As part of a U.S. speaking tour, Farah will be on the Washington University campus Feb. 13 and 14 to speak on “Political Islam and Clan in Present-day Somalia” for the Assembly Series, and to present a reading/discussion of his works for the Department of English in Arts & Sciences. Both events are free and open to the public.
In addition, there will be an informal discussion with Farah at 2 p.m. in the Anheuser-Busch School of Law, Room 309.
The English Dept. presentation will be held at 8 p.m. Tuesday, February 13 in the Hurst Lounge, located in Duncker Hall; the Assembly Series talk will be held at 11 a.m. Wednesday, February 14, in Graham Chapel, both on the Danforth Campus. In addition, his appearance at Washington University is part of the community-wide literacy project called The Big Read, which invites individuals to join in reading Ray Bradbury’s classic, “Fahrenheit 451” and discussing its themes of book censorship. To view the events being planned for The Big Read, visit the Web site at bigread.wustl.edu.
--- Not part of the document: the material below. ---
According to SevenNet-0 (machine-learned potential), RbK2ReO4 (I-4) (-0.8% biaxial strain in the (001) plane) has an energy relative to the unstrained cell of 0.407 meV/atom and a mean in-plane stress, positive in tension of -0.388 GPa.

Farah is very familiar with the harm done by book censorship. His debut novel, “From a Crooked Rib,” was published in 1970 but it was his second novel, “A Naked Needle,” that angered the Somalian government, ordered his works banned and sentenced him to death. He left his homeland in 1974 and continued to write and to teach throughout Europe, America, India and Africa.
With more than a dozen works of fiction to his credit, most of them created in English (not his native language), he has gained worldwide acclaim and has been consistently short-listed for major global literary prizes. In 1998 he won the Neustadt Prize for Literature.
He is well known for his trilogies: “Blood in the Sun;” and “Variations on the Theme of an African Dictatorship.” He is working on his third, as yet untitled trilogy and has published two of those stories: “Links” in 2004, and “Knots” in 2006. Among his best known works are “Secrets” and “Sweet and Sour Milk.”